A copy of this report and recommendation will be served on all parties in the manner provided by law. Any party who objects to any part of this report and recommendation must file specific written objections within 14 days after being served with a copy. See 28 U.S.C. § 636(b)(1); FED. R. CIV. P. 72(b). Any objection must identify the specific finding or recommendation to which objection is made, state the basis for the objection, and specify the place in the magistrate judge's report and recommendation where the disputed determination is found. An objection that merely incorporates by reference or refers to the briefing before the magistrate judge is not specific. Failure to file specific written objections will bar the aggrieved party from appealing the factual findings and legal conclusions of the magistrate judge that are accepted or adopted by the district court, except upon grounds of plain error. See Douglass v. United Servs. Auto. Ass'n, 79 F.3d 1415, 1417 (5th Cir. 1996) (en banc), modified by statute, 28 U.S.C. § 636(b)(1) (extending the time to file objections from ten to fourteen days).

FootNotes


1. Unless otherwise noted, the background facts are drawn from the supporting appendices the parties submitted with their summary judgment briefs.

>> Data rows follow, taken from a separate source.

H 8.863 2.722 16.039
H -0.314 5.856 15.991
H 5.865 7.348 16.045
H 1.907 7.411 16.046
H 0.699 11.253 16.049
H 3.717 0.948 16.095
H 5.319 3.178 16.122
H -1.278 3.487 16.098
O 1.314 4.232 16.124
H 8.128 4.352 16.068
H -2.089 6.046 16.092
H 11.238 1.97 16.175
H -3.619 7.89 16.236
H 3.184 10.047 16.231
H 9.595 0.127 16.276
H 2.151 1.803 16.35
H -0.461 1.923 16.334
H 7.062 8.627 16.331
H -4.335 9.527 16.269
H 9.886 4.161 16.362
H 3.052 6.09 16.389
H -1.021 7.455 16.402
H -0.695 10.209 16.363
H 4.979 4.902 16.461
Ru 1.256 4.19 17.856
O 1.164 2.547 18.339
O -0.148 5.049 18.345
O 2.681 4.941 18.443

A slab (C10H30O4Ru101S10, net moment 0.9 μB), relaxed in r2SCAN+rVV10 with the first 50 atoms held:
155
Lattice="13.485 0 0 -6.7425 11.6784 0 0 0 25" pbc="T T F"
Ru 0 1.557 6
Ru 2.697 1.557 6
Ru 5.394 1.557 6
Ru 8.091 1.557 6
Ru 10.788 1.557 6
Ru -1.349 3.893 6
Ru 1.348 3.893 6
Ru 4.045 3.893 6
Ru 6.742 3.893 6
Ru 9.439 3.893 6
Ru -2.697 6.229 6
Ru 0 6.229 6
Ru 2.697 6.229 6
Ru 5.394 6.229 6
Ru 8.091 6.229 6
Ru -4.046 8.564 6
Ru -1.349 8.564 6
Ru 1.348 8.564 6
Ru 4.045 8.564 6
Ru 6.742 8.564 6
Ru -5.394 10.9 6
Ru -2.697 10.9 6
Ru 0 10.9 6
Ru 2.697 10.9 6
Ru 5.394 10.9 6
Ru 1.348 0.779 8.126
Ru 4.045 0.779 8.126
Ru 6.742 0.779 8.126
Ru 9.439 0.779 8.126
Ru 12.136 0.779 8.126
Ru 0 3.114 8.126
Ru 2.697 3.114 8.126
Ru 5.394 3.114 8.126
Ru 8.091 3.114 8.126
Ru 10.788 3.114 8.126
Ru -1.349 5.45 8.126
Ru 1.348 5.45 8.126
Ru 4.045 5.45 8.126
Ru 6.742 5.45 8.126
Ru 9.439 5.45 8.126
Ru -2.697 7.786 8.126
Ru 0 7.786 8.126
Ru 2.697 7.786 8.126
Ru 5.394 7.786 8.126
Ru 8.091 7.786 8.126
Ru -4.046 10.121 8.126
Ru -1.349 10.121 8.126
Ru 1.348 10.121 8.126
Ru 4.045 10.121 8.126
Ru 6.742 10.121 8.126
Ru 5.408 1.547 10.231
Ru 0.009 1.551 10.232
Ru 2.7 1.553 10.231
Ru 8.088 1.564 10.239
Ru 1.363 3.905 10.247
Ru 6.751 3.883 10.231
Ru 9.444 3.891 10.218
Ru 0.015 6.221 10.236
Ru 2.702 6.226 10.211
Ru 4.057 8.547 10.224
Ru -4.039 8.558 10.219
Ru 1.35 8.581 10.231
Ru -5.407 10.906 10.238
Ru -2.689 10.889 10.242
Ru 2.704 10.902 10.228
Ru 5.409 10.889 10.24
Ru 10.787 1.573 10.273
Ru -1.361 3.873 10.253
Ru 4.044 3.904 10.273
Ru -2.695 6.23 10.266
Ru 5.378 6.215 10.266
Ru 8.102 6.242 10.256
Ru -1.365 8.558 10.259
Ru 6.75 8.56 10.26
Ru 0.005 10.899 10.262
Ru 1.357 0.752 12.307
Ru 4.035 0.789 12.291
Ru 9.42 0.768 12.303
Ru 12.176 0.762 12.307
Ru 0.007 3.13 12.294
Ru 2.672 3.104 12.312
Ru 5.435 3.118 12.291
Ru 8.091 3.091 12.293
Ru 1.352 5.433 12.315
Ru 9.419 5.447 12.312
Ru -1.294 5.464 12.293
Ru 6.76 5.467 12.302
Ru 0.018 7.805 12.293
Ru 2.696 7.784 12.262
Ru 5.427 7.835 12.323
Ru 8.1 7.765 12.312
Ru -4.051 10.136 12.274
Ru 1.367 10.106 12.31
Ru 4.04 10.121 12.277
Ru -1.316 10.178 12.338
Ru 6.718 0.748 12.35
Ru 6.721 10.087 12.36
Ru -2.649 7.767 12.55
Ru 10.83 3.083 12.563
Ru 4.095 5.434 12.553
S 2.669 1.521 14.021
S 9.263 3.958 14.019
S 2.588 6.385 14.022
S -4.108 8.722 14.018
S 2.794 10.945 14.03
S -1.139 2.239 14.067
S 5.523 4.497 14.101
S -1.145 6.886 14.052
S 5.729 9.007 14.335
S -0.997 11.416 14.325
H 7.365 7.331 15.13
H 0.537 9.684 15.183
C 6.61 7.973 15.58
C 0.008 10.54 15.598
H 3.823 4.007 15.717
C 2.812 6.93 15.747
H 3.599 7.686 15.728
H 4.468 11.232 15.711
C 2.769 1.114 15.791
C 8.998 3.846 15.822
C 4.894 4.198 15.791
C -1.137 6.612 15.847
C -3.659 8.902 15.78
H -2.661 9.336 15.811
C 3.396 11.041 15.755
H 3.144 0.094 15.85
C -1.362 2.479 15.854
O 1.386 4.061 15.956
H 8.101 4.43 16.029
H -0.297 5.946 16.05
H 5.84 7.359 16.049
H 0.709 11.245 16.04
H 11.167 2.05 16.146
H 8.835 2.8 16.079
H -1.323 3.549 16.052
H -2.073 6.132 16.132
H 1.865 7.371 16.059
H 1.778 1.215 16.23
H 5.422 3.328 16.18
H -4.382 9.575 16.238
H 3.205 10.087 16.246
H 9.61 0.166 16.266
H 3.462 1.799 16.276
H -3.687 7.928 16.264
H 7.046 8.628 16.334
H -0.541 1.986 16.373
H 9.854 4.252 16.359
H 5.089 5.067 16.416
H 3.06 6.089 16.391
H -1.011 7.558 16.371
H -0.696 10.221 16.37
Ru 1.411 4.03 17.692
O 0.871 2.482 18.213
O 3.034 4.325 18.177
O 0.348 5.263 18.245

A slab (C10H30Ru100S10), relaxed in r2SCAN+rVV10 with the first 50 atoms held:
150
Lattice="13.485 0 0 -6.7425 11.6784 0 0 0 25" pbc="T T F"
Ru 0 1.557 6
Ru 2.697 1.557 6
Ru 5.394 1.557 6
Ru 8.091 1.557 6
Ru 10.788 1.557 6
Ru -1.349 3.893 6
Ru 1.348 3.893 6
Ru 4.045 3.893 6
Ru 6.742 3.893 6
Ru 9.439 3.893 6
Ru -2.697 6.229 6
Ru 0 6.229 6
Ru 2.697 6.229 6
Ru 5.394 6.229 6
Ru 8.091 6.229 6
Ru -4.046 8.564 6
Ru -1.349 8.564 6
Ru 1.348 8.564 6
Ru 4.045 8.564 6
Ru 6.742 8.564 6
Ru -5.394 10.9 6
Ru -2.697 10.9 6
Ru 0 10.9 6
Ru 2.697 10.9 6
Ru 5.394 10.9 6
Ru 1.348 0.779 8.126
Ru 4.045 0.779 8.126
Ru 6.742 0.779 8.126
Ru 9.439 0.779 8.126
Ru 12.136 0.779 8.126
Ru 0 3.114 8.126
Ru 2.697 3.114 8.126
Ru 5.394 3.114 8.126
Ru 8.091 3.114 8.126
Ru 10.788 3.114 8.126
Ru -1.349 5.45 8.126
Ru 1.348 5.45 8.126
Ru 4.045 5.45 8.126
Ru 6.742 5.45 8.126
Ru 9.439 5.45 8.126
Ru -2.697 7.786 8.126
Ru 0 7.786 8.126
Ru 2.697 7.786 8.126
Ru 5.394 7.786 8.126
Ru 8.091 7.786 8.126
Ru -4.046 10.121 8.126
Ru -1.349 10.121 8.126
Ru 1.348 10.121 8.126
Ru 4.045 10.121 8.126
Ru 6.742 10.121 8.126
Ru 5.408 1.548 10.234
Ru 0.008 1.552 10.23
Ru 2.7 1.552 10.227
Ru 8.087 1.563 10.238
Ru 1.364 3.903 10.247
Ru 6.75 3.884 10.231
Ru 9.446 3.889 10.219
Ru 0.015 6.22 10.239
Ru 2.705 6.225 10.21
Ru 4.057 8.547 10.224
Ru -4.038 8.559 10.213
Ru 1.35 8.579 10.237
Ru -5.409 10.904 10.236
Ru -2.686 10.89 10.24
Ru 2.704 10.901 10.227
Ru 5.409 10.888 10.245
Ru 10.787 1.574 10.273
Ru -1.361 3.876 10.254
Ru 4.046 3.904 10.278
Ru -2.695 6.232 10.274
Ru 5.378 6.213 10.269
Ru 8.103 6.238 10.258
Ru -1.365 8.557 10.266
Ru 6.75 8.56 10.26
Ru 0.007 10.899 10.264
Ru 1.356 0.752 12.297
Ru 4.037 0.786 12.291
Ru 9.422 0.768 12.299
Ru 12.176 0.753 12.307
Ru 0.002 3.125 12.29
Ru 2.672 3.103 12.312
Ru 5.437 3.12 12.293
Ru 8.092 3.091 12.287
Ru 1.349 5.428 12.315
Ru -1.296 5.459 12.3
Ru 6.764 5.47 12.296
Ru 9.419 5.452 12.316
Ru 0.023 7.811 12.297
Ru 2.7 7.786 12.264
Ru 5.429 7.832 12.323
Ru 8.101 7.763 12.308
Ru -4.052 10.133 12.263
Ru 1.369 10.107 12.311
Ru 4.042 10.119 12.276
Ru -1.314 10.178 12.34
Ru 6.722 0.749 12.352
Ru 6.723 10.083 12.363
Ru 10.829 3.081 12.567
Ru 4.104 5.424 12.562
Ru -2.644 7.771 12.556
S 2.656 1.506 14.024
S 9.253 3.949 14.02
S 2.574 6.375 14.012
S -4.116 8.737 14.008
S 2.817 10.961 14.035
S -1.127 2.26 14.077
S 5.504 4.455 14.144
S -1.157 6.888 14.065
S -0.984 11.413 14.335
S 5.73 8.974 14.355
H 7.433 7.342 15.121
H 0.551 9.665 15.166
H 3.647 3.853 15.552
C 6.605 7.89 15.567
C 0.031 10.52 15.595
H 4.532 11.41 15.641
C 4.704 4.031 15.746
C 3.482 11.133 15.735
C 2.643 1.082 15.81
C -1.209 2.747 15.84
C 8.959 3.704 15.809
C 2.706 6.846 15.778
C -3.777 9.108 15.767
H -2.818 9.624 15.805
H -1.28 3.833 15.875
C -1.414 6.752 15.87
H 5.86 7.175 15.92
H 3.62 7.43 15.893
H 1.799 0.414 15.981
H 3.59 0.586 16.031
H 8.874 2.632 15.989
H 8.012 4.2 16.027
H -2.382 6.28 16.044
H 1.836 7.469 15.991
H 0.745 11.213 16.036
H 5.184 3.123 16.111
H -4.574 9.769 16.103
H 3.394 10.172 16.243
H 9.653 0.222 16.258
H 11.411 2.28 16.309
H -0.289 2.407 16.314
H -0.608 6.129 16.257
H -1.376 7.742 16.322
H 2.537 1.993 16.397
H 9.767 4.141 16.396
H 4.846 4.852 16.449
H 2.711 5.96 16.411
H -3.774 8.191 16.353
H 6.944 8.501 16.405
H -0.669 10.194 16.369

A slab (C10H30O4Ru101S10), relaxed in r2SCAN+rVV10 with the first 50 atoms held:
155
Lattice="13.485 0 0 -6.7425 11.6784 0 0 0 25" pbc="T T F"
Ru 0 1.557 6
Ru 2.697 1.557 6
Ru 5.394 1.557 6
Ru 8.091 1.557 6
Ru 10.788 1.557 6
Ru -1.349 3.893 6
Ru 1.348 3.893 6
Ru 4.045 3.893 6
Ru 6.742 3.893 6
Ru 9.439 3.893 6
Ru -2.697 6.229 6
Ru 0 6.229 6
Ru 2.697 6.229 6
Ru 5.394 6.229 6
Ru 8.091 6.229 6
Ru -4.046 8.564 6
Ru -1.349 8.564 6
Ru 1.348 8.564 6
Ru 4.045 8.564 6
Ru 6.742 8.564 6
Ru -5.394 10.9 6
Ru -2.697 10.9 6
Ru 0 10.9 6
Ru 2.697 10.9 6
Ru 5.394 10.9 6
Ru 1.348 0.779 8.126
Ru 4.045 0.779 8.126
Ru 6.742 0.779 8.126
Ru 9.439 0.779 8.126
Ru 12.136 0.779 8.126
Ru 0 3.114 8.126
Ru 2.697 3.114 8.126
Ru 5.394 3.114 8.126
Ru 8.091 3.114 8.126
Ru 10.788 3.114 8.126
Ru -1.349 5.45 8.126
Ru 1.348 5.45 8.126
Ru 4.045 5.45 8.126
Ru 6.742 5.45 8.126
Ru 9.439 5.45 8.126
Ru -2.697 7.786 8.126
Ru 0 7.786 8.126
Ru 2.697 7.786 8.126
Ru 5.394 7.786 8.126
Ru 8.091 7.786 8.126
Ru -4.046 10.121 8.126
Ru -1.349 10.121 8.126
Ru 1.348 10.121 8.126
Ru 4.045 10.121 8.126
Ru 6.742 10.121 8.126
Ru -0.012 1.561 10.228
Ru 2.716 1.575 10.236
Ru 8.103 1.572 10.228
Ru 1.363 3.88 10.235
Ru 4.039 3.855 10.247
Ru 9.449 3.894 10.222
Ru -0.02 6.235 10.222
Ru 2.691 6.228 10.207
Ru -4.055 8.563 10.243
Ru -1.337 8.555 10.225
Ru 1.353 8.57 10.226
Ru 6.731 8.586 10.223
Ru 0.009 10.892 10.213
Ru 2.724 10.896 10.242
Ru 5.378 1.557 10.256
Ru 10.807 1.562 10.281
Ru -1.37 3.901 10.275
Ru 6.747 3.896 10.259
Ru -2.705 6.196 10.262
Ru 5.421 6.244 10.256
Ru 8.104 6.222 10.277
Ru 4.066 8.576 10.262
Ru -5.393 10.89 10.272
Ru -2.699 10.917 10.264
Ru 5.397 10.862 10.255
Ru 1.354 5.45 12.249
Ru 4.028 5.456 12.245
Ru 1.321 0.769 12.288
Ru 6.769 0.803 12.274
Ru 9.401 0.794 12.295
Ru 0.033 3.119 12.276
Ru 5.452 3.148 12.345
Ru 8.066 3.08 12.29
Ru -2.678 7.805 12.263
Ru 0.004 7.757 12.308
Ru 2.649 7.762 12.272
Ru -1.312 10.104 12.272
Ru 1.328 10.105 12.278
Ru 12.182 0.823 12.402
Ru 6.708 5.377 12.355
Ru -1.298 5.505 12.358
Ru 5.391 7.729 12.4
Ru 8.137 7.765 12.351
Ru -3.972 10.085 12.368
Ru 4.136 0.756 12.51
Ru 10.87 3.083 12.495
Ru 9.429 5.498 12.502
Ru 6.822 10.17 12.477
Ru 2.678 3.128 12.557
Ru 3.986 10.096 12.653
O 6.803 8.504 13.585
O 5.434 10.983 13.671
S 9.394 3.826 14.016
S 2.657 4.915 14.016
S -1.136 11.531 14.048
S 2.627 1.379 14.096
S -1.186 2.345 14.142
S -4.042 7.125 14.111
S 4.006 8.259 14.119
S 2.386 11.053 14.053
S -0.4 6.631 14.323
O -3.852 9.985 14.343
S 5.803 4.32 14.391
Ru -5.285 11.154 14.576
H -1.863 8.459 15.133
H 7.277 2.498 15.178
H 7.617 6.511 15.55
H 10.679 1.366 15.595
C 6.74 3.331 15.631
H -2.456 4.586 15.605
C 8.42 7.246 15.626
C -1.292 7.648 15.577
H 8.01 8.255 15.638
C 11.745 1.561 15.701
H 3.724 2.741 15.746
C 10.004 4.231 15.709
C 4.846 8.47 15.742
H 5.495 9.346 15.686
H 12.313 0.635 15.808
C 2.878 2.054 15.792
C 2.515 5.334 15.777
H 2.373 6.416 15.806
C -1.482 11.381 15.833
H 5.434 7.567 15.898
C 2.41 10.778 15.869
H -2.469 10.928 15.93
H 1.959 2.579 16.047
O -6.277 11.036 15.979
H 9.362 5.005 16.118
H 2.041 9.77 16.053
H 7.424 3.973 16.184
H 1.641 4.838 16.195
H -1.946 7.001 16.165
H -0.508 8.046 16.226
H -0.72 10.719 16.243
H 3.425 10.901 16.244
H 5.317 0.685 16.298
H 5.987 2.956 16.327
H 9.945 3.337 16.324
H 3.437 5.041 16.277
H 1.742 11.518 16.313
H 3.042 1.227 16.478
H 11.95 2.242 16.525
H 9.055 7.08 16.495
H 4.089 8.575 16.517

A slab (C9H27O4Ru101S9), relaxed in r2SCAN+rVV10 with the first 50 atoms held:
150
Lattice="13.485 0 0 -6.7425 11.6784 0 0 0 22.5" pbc="T T F"
Ru 0 1.557 6
Ru 2.697 1.557 6
Ru 5.394 1.557 6
Ru 8.091 1.557 6
Ru 10.788 1.557 6
Ru -1.349 3.893 6
Ru 1.348 3.893 6
Ru 4.045 3.893 6
Ru 6.742 3.893 6
Ru 9.439 3.893 6
Ru -2.697 6.229 6
Ru 0 6.229 6
Ru 2.697 6.229 6
Ru 5.394 6.229 6
Ru 8.091 6.229 6
Ru -4.046 8.564 6
Ru -1.349 8.564 6
Ru 1.348 8.564 6
Ru 4.045 8.564 6
Ru 6.742 8.564 6
Ru -5.394 10.9 6
Ru -2.697 10.9 6
Ru 0 10.9 6
Ru 2.697 10.9 6
Ru 5.394 10.9 6
Ru 1.348 0.779 8.126
Ru 4.045 0.779 8.126
Ru 6.742 0.779 8.126
Ru 9.439 0.779 8.126
Ru 12.136 0.779 8.126
Ru 0 3.114 8.126
Ru 2.697 3.114 8.126
Ru 5.394 3.114 8.126
Ru 8.091 3.114 8.126
Ru 10.788 3.114 8.126
Ru -1.349 5.45 8.126
Ru 1.348 5.45 8.126
Ru 4.045 5.45 8.126
Ru 6.742 5.45 8.126
Ru 9.439 5.45 8.126
Ru -2.697 7.786 8.126
Ru 0 7.786 8.126
Ru 2.697 7.786 8.126
Ru 5.394 7.786 8.126
Ru 8.091 7.786 8.126
Ru -4.046 10.121 8.126
Ru -1.349 10.121 8.126
Ru 1.348 10.121 8.126
Ru 4.045 10.121 8.126
Ru 6.742 10.121 8.126
Ru 0.017 1.544 10.237
Ru 5.395 1.556 10.22
Ru 8.104 1.565 10.245
Ru 6.756 3.885 10.231
Ru 9.444 3.896 10.216
Ru -0.005 6.225 10.245
Ru 2.7 6.223 10.224
Ru 8.1 6.238 10.24
Ru -4.042 8.567 10.225
Ru -1.341 8.557 10.247
Ru 1.338 8.568 10.249
Ru 4.051 8.554 10.241
Ru -5.407 10.919 10.238
Ru -2.7 10.898 10.227
Ru 0.004 10.893 10.23
Ru 2.697 10.894 10.235
Ru 5.402 10.888 10.229
Ru 2.681 1.562 10.264
Ru 10.784 1.569 10.268
Ru -1.361 3.878 10.265
Ru 1.364 3.895 10.255
Ru 4.037 3.901 10.271
Ru -2.689 6.211 10.254
Ru 5.379 6.222 10.258
Ru 6.748 8.56 10.257
Ru -4.059 10.119 12.248
Ru 4.064 0.786 12.285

2. Defendant's argues in its motion for summary judgment that Plaintiff's 2014 application was incomplete. See Doc. 16-2 at 2 ("Defendant notified plaintiff . . . that the application was missing documents."). Plaintiff does not dispute that his 2014 application was incomplete in his response or otherwise contest Defendant's assertion. See Doc. 18.
3. The Court does not consider Defendant's new argument that Plaintiff breached the Forbearance Agreement first by making untimely payments, to which Plaintiff obviously has had no opportunity to respond. See United States v. Jackson, 426 F.3d 301, 304 (5th Cir. 2005) ("Arguments raised for the first time in a reply brief . . . are waived.").
4. While Defendant and Ms. Carter cite to the payment history printout in support of their assertions that Plaintiff failed to make payments, neither explains how the printout shows this. See Doc. 16-2 at 5; Doc. 17 at 3. Indeed, the document contains numerous confusing entries and abbreviations that Defendant makes no effort to explain or otherwise connect to its assertion that Plaintiff failed to make payments. See Doc. 16-8. On its face, it does not support the conclusion that Plaintiff failed to make the forbearance payments for the months he insists that he did.
5. This result would not be different even if the Court considered Defendant's improperly raised argument that Plaintiff breached the Forbearance Agreement first by remitting his September 2013 payment late. Doc. 19 at 3. As discussed in footnote four, the payment history that Defendant cites in support of this assertion is far from conclusive. For example, there is no indication that the dates listed are those the payments were tendered and/or received, rather than simply the dates the payments were posted to the ledger. Again, Defendant has not presented supporting evidence that adequately explains the meaning of the entries and abbreviations contained therein or, at least, the relevant ones. See Doc. 16-8.